IPI Tries to Right the Ship
Cui’s departure comes as she is facing interrogation by a US District Court over the company’s continued failures; mainly, its inability to pay its debts and financial obligations and its slave-like labor conditions. IPI has already had its license suspended and continues to be subjected to additional scrutiny. If Cui or the IPI board believes that extricating her from the situation will help save the company, that isn’t likely, though, as she can still be forced to testify.
Cui reportedly resigned because of “personal time constraint,” but she doesn’t have to worry about income. She is the owner of Star Ltd, which controls 60.69% of IPI. Even though the company reportedly doesn’t have any money, it will either be able to rebound with Imperial Palace or sell the assets. In either case, Cui will have money coming.
The former chair is also likely to maintain strong ties through the company’s remaining board members. Taking her place is Xu Zhongxiang, who was previously the company’s executive director. He has been appointed to the Board of Directors and, because of his working relationship with Cui, will probably keep her in the loop.
IPI Still Unable to Pay Debts
IPI was just ordered to pay seven former construction workers a total of $5.4 million, although it’s unlikely they will see the money anytime soon, if ever. The company lost its license in April because it didn’t pay the $15.5-million license fee that was due last August or the $3.1-million regulatory fee that was due in October. It also hasn’t paid $20 million in obligatory payments to the community benefit fund in the CNMI and hasn’t put up $2 billion in capital for its Saipan project as stipulated years ago.

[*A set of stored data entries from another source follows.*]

A fitted model's guesses for real and hypothetical materials (not first-principles results)

Crystal & Symmetry & Case & Method & Vacuum work function [eV] \\
\hline
(110) Tc$_2$NiInGeSi surface & P4mm, #99 & - & ML-r2SCAN & 4.46 \\
(10$\bar{1}$7) La$_{21}$Cu$_2$Ag$_7$GeAu$_{45}$ surface & R3m, #160 & - & ML-r2SCAN & 3.46 \\
(311) Sc$_2$RuP surface & Fm$\bar{3}$m, #225 & - & ML-r2SCAN & 3.34 \\
(111) antiperovskite Sc$_3$SnC surface & - & - & ML-r2SCAN+rVV10 & 4.25 \\
Pt7Co & Fm-3m & (110) surface & ML-r2SCAN & 5.21 \\
(100) SrPtSb surface & Pnma, #62 & - & ML-r2SCAN & 2.07 \\
(11$\bar{2}$0) Fe$_2$Zn surface & P$\bar{3}$m1, #164 & - & ML-r2SCAN+rVV10 & 4.80 \\
(10$\bar{1}$2) LiCo$_3$Ge$_6$ surface & P$\bar{3}$m1, #164 & - & ML-r2SCAN & 4.31 \\
(010) Pt$_6$S surface & Pnma, #62 & - & ML-r2SCAN & 5.50 \\
(110) Ir$_3$PdSi$_4$ surface & Pmm2, #25 & - & ML-r2SCAN & 4.86 \\
(10$\bar{1}$0) Ti$_3$VC$_4$ surface & R$\bar{3}$m, #166 & - & ML-r2SCAN & 3.70 \\
(001) ZrSeI surface & Pmmn, #59 & - & ML-r2SCAN+rVV10 & 4.64 \\
NbAlC & Cmcm & (131) surface & ML-r2SCAN+rVV10 & 4.02 \\
(10$\bar{1}$0) TlY$_3$N$_2$ surface & P6$_3$/mmc, #194 & - & ML-r2SCAN & 2.84 \\
(10$\bar{1}$0) La$_3$Ni$_2$Ru$_2$P$_4$ surface & P$\bar{3}$m1, #164 & - & ML-PBEsol & 3.64 \\
tetragonal Ga$_{2}$Pd$_{5}$Tb & I4/mmm & (102) facet & ML-r2SCAN & 4.25 \\
(100) Ce$_5$AmN$_6$ surface & C2/m, #12 & - & ML-r2SCAN & 2.16 \\
Ni5ZnAl2 & I4/mmm & (110) surface & ML-LDA & 4.98 \\
SrHfZn4 & P6/mmm & (11-20) surface & ML-r2SCAN & 3.87 \\
(10$\bar{1}$0) PdCuIn$_2$ surface & P$\bar{3}$m1, #164 & - & ML-r2SCAN & 4.13 \\
MgZn5Ga & P4/mmm & (001) surface & ML-r2SCAN & 4.13 \\
MnCoAs & Pnma & (210) surface & ML-r2SCAN & 4.45 \\
(111) MgTiFe$_4$ surface & F$\bar{4}$3m, #216 & - & ML-r2SCAN & 3.60 \\
(210) NbAg surface & P4/nmm, #129 & - & ML-r2SCAN & 4.00 \\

Cui reportedly doesn’t have any casino business experience, but she knows how to game the system. She is alleged to have repeatedly ducked attempts to serve her with subpoenas as the investigation into the company’s activities has dragged on and not complying with court orders. As the company still faces courtroom scrutiny, she is trying to get an extension to push off any ultimate decision after Lizama resigned as her attorney at the end of last month. Cui said that she plans on explaining herself once she is able to retain a “responsible and competent” lawyer.